Broughton: Catching big reds on light line is more challenging than muscling the fish to the boat using a big reel and 30-pound-test line. Anglers must use more finesse and take more time landing a red using lighter line. Too, lighter line produces a better fight from the bull reds. Since we release most November redfish because of their big size, why not prolong our enjoyment and make the fight last as long as possible?

Question: What rod and reel do you use?
Broughton: I’ll use Penn and Shimano’s Okuma reels with Contour Rods.

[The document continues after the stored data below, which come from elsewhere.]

First-principles data

According to r²SCAN, the (111) surface of LiPdAl2 [Fm-3m] has a work function of 3.37 eV. At the GGA-PBEsol level, the rhombohedral Zr4O (10-11) surface [R-3, rhombohedral] shows a work function of 3.32 eV. According to r²SCAN, the orthorhombic Nb5Ga13 (010) surface [Cmmm, orthorhombic] has a work function of 4.28 eV. According to r²SCAN, the monoclinic Hf2CoSi2 (11-2) surface [C2/m, monoclinic] has a work function of 4.31 eV. According to r²SCAN, the (100) surface of Fe7Al3 [C2/m] has a work function of 4.11 eV. At the r²SCAN level, the L12 Pd3Sn (110) surface [Pm-3m, cubic] shows a work function of 4.60 eV. At the r²SCAN level, the orthorhombic CaPtCd2 (130) surface [Cmcm, orthorhombic] shows a work function of 3.63 eV. According to r2SCAN+rVV10, the rhombohedral Y2AsO (10-17) surface [R-3m, rhombohedral] has a work function of 2.89 eV. According to r2SCAN+rVV10, the (103) surface of Zr2Si [I4/mcm] has a work function of 3.68 eV. According to r2SCAN+rVV10, the orthorhombic Bi3GeSe6 (110) surface [Cmc21, orthorhombic] has a work function of 4.34 eV. According to GGA-PBEsol, the cubic MgHfIr2 (331) surface [Fm-3m, cubic] has a work function of 4.20 eV. At the r2SCAN+rVV10 level, the (10-10) surface of Y5Sb3 [P63/mcm] shows a work function of 3.76 eV. According to r²SCAN, the orthorhombic Hf3SiC (010) surface [Cmcm, orthorhombic] has a work function of 4.82 eV. At the r2SCAN+rVV10 level, the monoclinic NaSn2Se3 (010) surface [C2/m, monoclinic] shows a work function of 4.15 eV. At the r²SCAN level, the B33 HfPt (131) surface [Cmcm, orthorhombic] shows a work function of 3.81 eV. According to r²SCAN, the rhombohedral La2O (01-12) surface [R-3m, rhombohedral] has a work function of 3.06 eV. At the GGA-PBEsol level, the (10-12) surface of Zr3Ti2Si3 [P63/mcm] shows a work function of 3.96 eV. According to r²SCAN, the (102) surface of AgCu2SbTe4 [I-42m] has a work function of 5.18 eV. At the r²SCAN level, the (111) surface of Y3Si2 [P4/mbm] shows a work function of 3.68 eV. According to r²SCAN, the tetragonal Ho5ZnIn4 (215) surface [P4/mmm, tetragonal] has a work function of 3.43 eV. At the GGA-PBEsol level, the rhombohedral Hf2Nb2C3 (10-14) surface [R-3m, rhombohedral] shows a work function of 3.42 eV. At the r²SCAN level, the (001) surface of Co3B [Pnma] shows a work function of 4.74 eV. According to GGA-PBEsol, the hexagonal Cu2ZrSn (10-13) surface [P63/mmc, hexagonal] has a work function of 4.16 eV. At the r²SCAN level, the trigonal Ti6C (11-21) surface [P-31m, trigonal] shows a work function of 3.94 eV. At the r²SCAN level, the rhombohedral Ba12CaAu7 (11-20) surface [R-3, rhombohedral] shows a work function of 2.31 eV. According to r²SCAN, the (151) surface of Pr2Sn3Bi [Cmmm] has a work function of 3.50 eV. According to r²SCAN, the tetragonal ZrSiPo (001) surface [P4/nmm, tetragonal] has a work function of 4.58 eV. At the r²SCAN level, the (10-11) facet of trigonal dititanium nitride (Ti2N) [P-31m, trigonal] shows a work function of 2.96 eV. At the r²SCAN level, the antiperovskite Ce3AlN (111) surface shows a work function of 3.24 eV. According to r²SCAN, the orthorhombic MoRhP (100) surface [Pnma, orthorhombic] has a work function of 4.84 eV. According to r²SCAN, the tetragonal La2Bi (110) surface [I4/mmm, tetragonal] has a work function of 3.12 eV. According to r2SCAN+rVV10, the (111) surface of TiRhCu2 [I4/mmm] has a work function of 4.56 eV.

DFT results

crystal, space group, functional, result
zirconium palladium nitride Zr4PdN2, Cmcm, r2SCAN, EFG tensor eigenvalue V_zz for N -0.19 ×10²¹ V/m²; N quadrupolar asymmetry parameter η_Q 0.90; size of the N NMR quadrupolar coupling C_Q 0.092 MHz; frequency of the uppermost N NQR line 0.090 MHz
ScCu8Zn4, I4/mmm, r2SCAN, ρλ along the worst axis 12.7 ×10⁻¹⁶ Ω m²
Mg2HF3, Amm2, r2SCAN, EFG tensor eigenvalue V_zz for H -0.53 ×10²¹ V/m²; H quadrupolar asymmetry parameter η_Q 0.69; size of the H NMR quadrupolar coupling C_Q 0.037 MHz; frequency of the uppermost H NQR line 0.034 MHz
In-Ga-Sn compound InGa7Sn2, Cmmm, r2SCAN, average atomic basin volume of indium from Bader analysis 23.9 Å3; average atomic basin volume of gallium from Bader analysis 20.1 Å3; average atomic basin volume of tin from Bader analysis 30.2 Å3
MnVF6, P-1, r²SCAN+U, hole mass m_h at 16° off the b-axis 5.9 m0; hole effective mass m_h* at 15° to the [10−1] axis 6.2 m0; hole effective mass m_h* at 3° to the [1−11] axis 19 m0
V-Ir-Pt compound V3Ir2Pt, P4/mmm, r2SCAN, logarithmic volume derivative of the magnetic moment 8.94; bulk modulus −V(∂P/∂V) 260 GPa
Sr-Ca-Rh compound SrCa3Rh, P-1, r2SCAN, formation enthalpy -0.21 eV per atom
strontium calcium zinc oxide SrCa2ZnO4, Cmcm, r2SCAN, shear modulus μ 59.2 GPa; modulus of elasticity 150 GPa; Poisson ratio (ν) 0.27; density ρ 4.38 g/cm^3; bulk modulus −V(∂P/∂V) 107 GPa; universal anisotropy index A^U 0.48
GaCa2SbO6, P2_1/c, r2SCAN, electron effective mass along b 0.41 m0; m_e* (⊥ ab) 0.48 m0; m_e*[100] 0.52 m0
SrHf7O15, P-1, HSE06, "computed E_g^dir 5.91 eV; computed electronic band gap E_g with SOC included 5.87 eV; computed direct gap E_g,dir with spin-orbit coupling included 5.87 eV"
Ca-La-Pd compound CaLa2Pd, Pnma, r2SCAN, magnetic moment 0.12 μ_B/atom
Ti-Rh-Ga compound Ti5Rh4Ga, P4/mmm, r2SCAN, "ħω_p (intraband, unscreened) 4.52 eV; minimum unscreened ħω_p over polarizations 2.94 eV; ħω of the lowest plasmon 12.37 eV; solar-weighted absorptance of an optically thick sample 42 %; T_lum (film thickness 10 nm) 28 %; hyperbolic bandwidth 0.00 eV"
barium zinc fluoride BaZnF4, I4_1/a, r2SCAN, VB1–VB2 splitting 0.00 eV
Sc-Zn-Ga-Al compound Sc4ZnGaAl2, R-3m, r2SCAN, shear modulus μ 45.8 GPa; modulus of elasticity 116 GPa; Poisson ratio (ν) 0.26; density ρ 4.05 g/cm^3; bulk modulus −V(∂P/∂V) 81.8 GPa; universal anisotropy index A^U 4.8
gadolinium iridium hydride GdIrH6, R-3m, HSE06, computed E_g 2.98 eV
yttrium uranium oxide YUO4, R-3m, r²SCAN+U, convex hull distance ΔE_hull 0.0 meV per atom; density ρ 8.42 g/cm^3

First-principles data

## monoclinic Se2 Sn1 Te2 V1 (space group P2/m, monoclinic)
HSE06+D3(BJ) results
remark: not the ground state; doubtful
volume per atom: 24.7 Å³/atom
First-principles data

Task: estimate the PBE+D3(BJ) result for 2H-TaS2.
Answer: ΔHf -1.2 eV atom⁻¹
Experimentally, it has a formation enthalpy of -354 kJ/mol (powder, Kubaschewski's thermochemical tables).

Q: What does r2SCAN meta-GGA give for Hf4PtCd (space group C2/m) (remark: doubtful: it includes the strain energy of another functional's geometry)?
A: The ΔHf is -0.4 eV atom⁻¹.

Q: What does PET-MAD-S 1.6 (machine-learned potential) give for a sheet of ScSbSeSTe?
A: The ΔHf is -1.0 eV atom⁻¹.

Task: estimate the DFT-LDA result for a free-standing 2D crystal of Hf2S2SeTe (space group Pm) (layer number N = 1) (remark: doubtful: it includes the strain energy of another functional's geometry).
Answer: ΔHf -1.3 eV atom⁻¹

Task: estimate the SCAN result for Al5Ga3As4Sb4 (space group Pm) (remark: doubtful: it includes the strain energy of another functional's geometry).
Answer: ΔHf -0.3 eV atom⁻¹

Q: What does SevenNet-l3i5 (machine-learned potential) give for In2Ga3AlN6 (space group Cm)?
A: The ΔHf is -0.4 eV atom⁻¹.

Q: What does DFT (PBEsol) give for Ce2PAs (space group R-3m)?
A: The ΔHf is -1.4 eV atom⁻¹.

Q: What does PET-MAD-S 1.6 (machine-learned potential) give for Si2SnGe (space group P21/m)?
A: The ΔHf is 0.1 eV atom⁻¹.

Q: What does r²SCAN+rVV10 give for MgSiO3 (space group R3c) (remark: doubtful: it includes the strain energy of another functional's geometry)?
A: The ΔHf is -3.0 eV atom⁻¹.
When MgSiO3 (Pbca) is measured, the formation enthalpy is -1546 kJ/mol, or -3.204 eV/atom (298.15 K, critical evaluation of calorimetric and phase-equilibrium data).

Task: estimate the optB88-vdW result for Ba2S3 (space group I41md) (remark: doubtful: it includes the strain energy of another functional's geometry).
Answer: ΔHf -1.9 eV atom⁻¹

Q: What does DFT (PBEsol) give for AlTaO4 (space group C2/m)?
A: The ΔHf is -3.0 eV atom⁻¹.

Task: estimate the PBE+D3(BJ) result for Ga3Se2S (space group Cm).
Answer: ΔHf -0.6 eV atom⁻¹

We ran SCAN on Sr2AlBiO6 (I4/m) (remark: doubtful) and found that its directional harmonic mean hole mass ⟨1/m_h*⟩⁻¹ is 1.240 m0.
When SrYZn2Ga2 (P-3m1) is calculated with DFT (r2SCAN), the B_0 is 57 GPa.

{"compound": "indium monochloride", "space_group": "I4/mmm, No. 139", "method": "LDA (VWN)", "electron band mass [mₑ]": 0.41}
{"compound": "AgLaSTe", "space_group": "P2₁/c, No. 14", "system": "biaxially strained by +1.6% in the (010) plane, cell otherwise fixed", "method": "PBE0@PBE", "calculated Eg (direct) [eV]": 2.195}
{"compound": "Bi₂NaRbO₄", "space_group": "C2, No. 5", "method": "SevenNet-0+D3(BJ) (machine-learned potential)", "remark": "doubtful: it relaxed to a cell whose proportions differ from the given one's by over 8%", "bulk modulus B [GPa]": 28}
{"compound": "LaRbAsCl", "space_group": "R3m, No. 160", "system": "in the CsLaAsCl lattice", "method": "GGA-PBEsol", "mean distance to the closest neighbouring atom [Å]": 3.115, "mean bond length between the Rb site and its 6 nearest neighbours [Å]": 3.539}
{"compound": "ordered InSe₀.₇₅S₀.₂₅", "system": "2D form", "method": "GGA-PBEsol", "remark": "doubtful", "directionally averaged hole effective mass (harmonic mean) [mₑ]": 3.593}
{"compound": "PbFCl-type zirconium oxide sulfide", "system": "biaxially strained by -1.5% in the (001) plane", "method": "GGA-PBE", "cell length a [Å]": 3.557, "lattice constant c [Å]": 6.469, "density [g/cm3]": 5.650, "mean distance to the closest neighbouring atom [Å]": 2.379, "minimum first-shell coordination distance d_min of Zr [Å]": 2.187, "longest Zr bond length in the first coordination shell [Å]": 2.187, "measured": "unstrained ZrOS (phase not stated): density 4.87 g/cm³"}
{"compound": "ZrTaSiGe", "space_group": "Pm", "method": "PET-MAD-S 1.6 (machine-learned potential)", "Voigt–Reuss–Hill shear modulus [GPa]": 81.37, "polycrystalline Young's modulus (Hill) [GPa]": 207.6}
{"compound": "Cr3Si-type Ta₃Si", "method": "PET-OMat-S (machine-learned potential)", "remark": "without LO-TO splitting", "highest phonon wavenumber at q = 0 (without LO–TO splitting) [cm^-1]": 248}
{"compound": "HfSnS4", "space_group": "C2/m", "method": "vdW-DF-cx", "remark": "doubtful: it includes the strain energy of another functional's geometry", "formation energy per atom [eV atom⁻¹]": -1.08}
{"compound": "Al₂GaSbAs₂", "space_group": "I4̄m2, No. 119", "system": "under 6 GPa pressure", "method": "GGA-PBE", "cell volume per atom [A^3/atom]": 23.7}
{"compound": "PbCd₂Se₃", "space_group": "I4̄m2, No. 119", "method": "MS2", "calculated Eg (direct) [eV]": 1.163}
{"compound": "ordered CuCl₀.₂₅I₀.₇₅", "space_group": "Cm, No. 8", "system": "under 2 GPa pressure", "method": "vdW-DF", "calculated Eg (direct) [eV]": 1.175}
Simulation summary

CoIrCaSi₂ [I-4m2, No. 119], (100) facet, 7.9 Å thick layer / GGA-PBEsol / DOS within ~0.2 eV of EF: 0.520 states/eV per atom
Y₂K₄Sb₂Se₇I [P1, No. 1], middle impurity pair / r²SCAN (remark: doubtful) / energy change ΔE on forming the pair from isolated defects: -0.606 eV
K4AuCuAs2 [C2/m], Sr substituting for K, 1 in 16 / HSE (remark: doubtful) / net magnetic moment of the simulation cell (spin only): 0.250 μ_B / max. atomic spin moment ms: 0.011 μ_B
Al₂Ta₅TiC₄ [P-3m1, No. 164] / DFT-LDA / DOS within ~0.4 eV of EF: 0.253 states/eV per atom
Task: estimate the r2SCAN result for β-SnB₄O₇ (100).
Answer: surface formation energy 0.7 J/m2

Q: What does r²SCAN+rVV10 give for In₂TeS₂ (112̄3) (space group R3m)?
A: The surface formation energy is 0.4 J/m2.

Q: What does r2SCAN give for ReRh₂Pt₂ (101̄) (space group C2/m)?
A: The surface formation energy is 2.6 J/m2.

Q: What does r2SCAN give for Ti₃Nb₂Ge₃ (101̄2) (space group P6₃/mcm)?
A: The surface formation energy is 1.9 J/m2.

Q: What does r2SCAN give for the (011) surface of Li3MoO4 (space group P-1)?
A: The surface formation energy is 0.9 J/m2.

Q: What does r2SCAN give for the (312) surface of In2O3 (space group Ima2)?
A: The surface formation energy is 1.2 J/m2.

Q: What does r2SCAN give for the (101) surface of Cd2Ge2As3N (space group C2)?
A: The surface formation energy is 0.6 J/m2.

Q: What does r2SCAN give for Ti₃Zn₃C (111) (space group Fd3̄m)?
A: The surface formation energy is 2.0 J/m2.

Q: What does r2SCAN give for Ca₂CuIn₃ (201̄) (space group Cm)?
A: The surface formation energy is 0.6 J/m2.

Task: estimate the r2SCAN result for KFe₂Al₃Si₂O₁₀(OH)₂ (001) (space group P1).
Answer: surface formation energy 0.3 J/m2

Q: What does r²SCAN+rVV10 give for Tl₈S₃I₂ (311̄) (space group C2/m) (remark: perhaps lowered by a distortion)?
A: The surface formation energy is 0.2 J/m2.

Q: What does r2SCAN give for Zr₂Fe₃Si (112̄3) (space group P6₃/mmc)?
A: The surface formation energy is 2.4 J/m2.

Task: estimate the r2SCAN result for FePd₄ (231) (space group I4/m).
Answer: surface formation energy 1.7 J/m2

Task: estimate the r²SCAN+U result for Mg₂Mn₃O₈ (101̄2) (space group P6₃mc) (remark: may be polar).
Answer: surface formation energy 1.4 J/m2

Task: estimate the r2SCAN result for the (010) surface of Co3C (space group Pnma).
Answer: surface formation energy 2.3 J/m2

Q: What does r2SCAN give for the (31-1) surface of Sc5O7 (space group C2/m)?
A: The surface formation energy is 1.3 J/m2.

Q: What does r²SCAN+rVV10 give for the (10-1) surface of Th2OsSn (space group P21/m)?
A: The surface formation energy is 1.2 J/m2.

Task: estimate the r²SCAN+rVV10 result for Y₂SeS₂ (010) (space group Immm).
Answer: surface formation energy 0.6 J/m2

Q: What does r²SCAN+U give for MgFeCrO₄ (103) (space group Imma) (remark: may be polar)?
A: The surface formation energy is 1.7 J/m2.

Task: estimate the r2SCAN result for Y₃ZnIn₂ (011̄3) (space group P3̄m1).
Answer: surface formation energy 1.1 J/m2

Q: What does r2SCAN give for Ti₃AlC₄ (100) (space group Pm3̄m)?
A: The surface formation energy is 1.6 J/m2.

Task: estimate the r2SCAN result for the (210) surface of BaAu3Sb (space group P4/nmm) (remark: perhaps lowered by a distortion).
Answer: surface formation energy 0.5 J/m2

Task: estimate the r2SCAN result for NaNb₆Se₈ (112) (space group I4̄2m) (remark: perhaps lowered by a distortion).
Answer: surface formation energy 0.4 J/m2

Q: What does r²SCAN+D4 give for C₆F₈ (010) (space group P2₁/c)?
A: The surface formation energy is 0.1 J/m2.

Task: estimate the r²SCAN+rVV10 result for ordered AgI₁.₅Br₀.₅ (1̄11) (space group P1̄).
Answer: surface formation energy 0.2 J/m2

Q: What does r2SCAN give for the (210) surface of half-Heusler TiCoSb (space group F-43m) (no spin)?
A: The surface formation energy is 2.1 J/m2.

Q: What does r2SCAN give for MoRhP (210) (space group Pnma)?
A: The surface formation energy is 1.9 J/m2.

Q: What does r2SCAN give for Lu₄CoGe₈ (113) (space group Pmm2) (no spin)?
A: The surface formation energy is 1.1 J/m2.

Q: What does r²SCAN+rVV10 give for LaBi₃S₆ (100) (space group P2₁/m)?
A: The surface formation energy is 0.5 J/m2.

Task: estimate the r2SCAN result for Y₃Au₄Zn₂ (100) (space group Amm2).
Answer: surface formation energy 1.2 J/m2

Task: estimate the r2SCAN result for SrReO₄ (001) (space group Pbcn) (remark: perhaps lowered by a distortion).
Answer: surface formation energy 0.6 J/m2

Q: What does r2SCAN give for MnFe₄Ga (011) (space group P1̄)?
A: The surface formation energy is 2.2 J/m2.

DFT results

ordered Hf0.5Zr0.5S3 in #6
functional: r2SCAN+rVV10
B_0: 44 GPa

orthorhombic perovskite CaHfS3
functional: r2SCAN+rVV10
B_0: 80 GPa

Fe2Be3B in R-3m
functional: r2SCAN
B_0: 185 GPa

Mg2(BO3)F in Pnma
functional: r2SCAN
B_0: 132 GPa

Pb2SiSe4 in #14
functional: r2SCAN+rVV10
B_0: 21 GPa

CuZn16Sn15Sb16As16 in #1
functional: r2SCAN+rVV10
B_0: 57 GPa

Ruddlesden–Popper Sr3Ti2O7 in #139
functional: r2SCAN
B_0: 154 GPa

alpha-BaCaAlF7
functional: r2SCAN+rVV10
B_0: 74 GPa

MnCoAl5 in Cmcm
functional: r2SCAN
B_0: 116 GPa

Cu16Zn7NiSn8Se24S8 in #1
functional: r2SCAN
B_0: 67 GPa

Ba3V4O13 in #15
functional: r2SCAN
B_0: 45 GPa

Zn2As2O7 in C2/m
functional: r2SCAN
B_0: 122 GPa

Li2PbSiO4 in P3121
functional: r2SCAN
B_0: 85 GPa

La2Pt2O7 in #227
functional: r2SCAN
B_0: 192 GPa

Gd3Co2Ge7 in Cmmm
functional: r2SCAN
B_0: 102 GPa

Ti2NiSi2 in #12
functional: r2SCAN
B_0: 171 GPa

W3B2 in #127
functional: LDA
B_0: 365 GPa

Sr3CdO4 in #65
functional: r2SCAN+rVV10
B_0: 106 GPa

Sc3MgIn in #63
functional: r2SCAN
B_0: 62 GPa

CaHf4N6 in C2/m
functional: r2SCAN
B_0: 157 GPa

Cu2HgSnTe2Se2 in C2
functional: r2SCAN+rVV10
B_0: 57 GPa

Ca4RhZn in #216
functional: r2SCAN
B_0: 33 GPa

CrTaO4 in #109
functional: r2SCAN
B_0: 234 GPa
measured: CrTaO4 (alloy, P42/mnm): bulk modulus = 181 GPa

Ta4BeAl in P4/mcc
functional: r2SCAN+rVV10
B_0: 196 GPa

Question: Tell me about speckled-trout fishing in November.
Broughton: I fish the back bays and the jetties around Perdido Pass, the bridge at Perdido Pass and the front beaches just out of the Pass. By November, most speckled trout in these regions have left and moved north into the back bays. However, good numbers of white trout will remain in coves and along the Intercoastal Waterway. A few speckled trout should be in the canal as well. When the speckled trout begin moving north in November, the flounder will start moving south. We have a productive November flounder run on Alabama’s Gulf Coast. When the speckled trout move north, the flounder leave the estuary regions and swim into the Gulf’s back bays, jetties and the Pass. These flounder will hang around in large numbers
until the first big cold front arrives, and then they’ll move offshore. People interested in flounder fishing should stay close to the Pass and fish the docks closest to the Pass.

A new regulation has been introduced on flounder. In the past, no limits were placed on flounder, but the new regulations state that anglers may keep only 10 flounder that are 10 inches or longer. I’m glad to see this limit placed on flounder because flounder are fun to catch and delicious to eat, so we need to ensure there are always plenty of them. My customers and I catch nice-sized flounder from 12- to 22-inches long in November, with 4 pounders not being uncommon. Too, large numbers of mangrove snapper will be in this region during November, but these mangrove snapper are usually less than 12-inches long, so we aren’t permitted to keep them.

Question: Kathy, what else do you catch along Alabama’s Gulf Coast in November?
Broughton: If the weather stays warm, king mackerel and Spanish mackerel will roam the front beach waters. The average-size November king mackerel weighs 4 to 5 pounds, but 10 pounders aren’t uncommon. A king mackerel weighing 3 to 5 pounds may have brown spots and resemble a Spanish mackerel. To tell the difference between a young king mackerel with brown spots and a very-large Spanish mackerel, look at the lateral line on the side of the fish. If this lateral line drops down to a sharp 45-degree angle and then becomes wavy, you’ve landed a king mackerel. The lateral line on the Spanish mackerel goes straight across the fish’s side and is wavy but doesn’t have the sharp 45-degree drop. The daily creel limit on king mackerel is two per person with a 24-inch minimum size limit, and the limit on Spanish mackerel is 15 per person with no size limit.

Although we catch a wide variety of fish in November, most fishermen visiting the Alabama Gulf Coast look to battle with the big bull reds and catch white trout and flounder to take home for supper. In November, even beginner anglers have the opportunity to catch the bull reds of their lifetimes. You may catch four or five monster bull reds on a day of fishing in November. So, y’all come on down and fish with us, because we’ve got plenty of string-stretching action on Alabama’s Gulf Coast this month.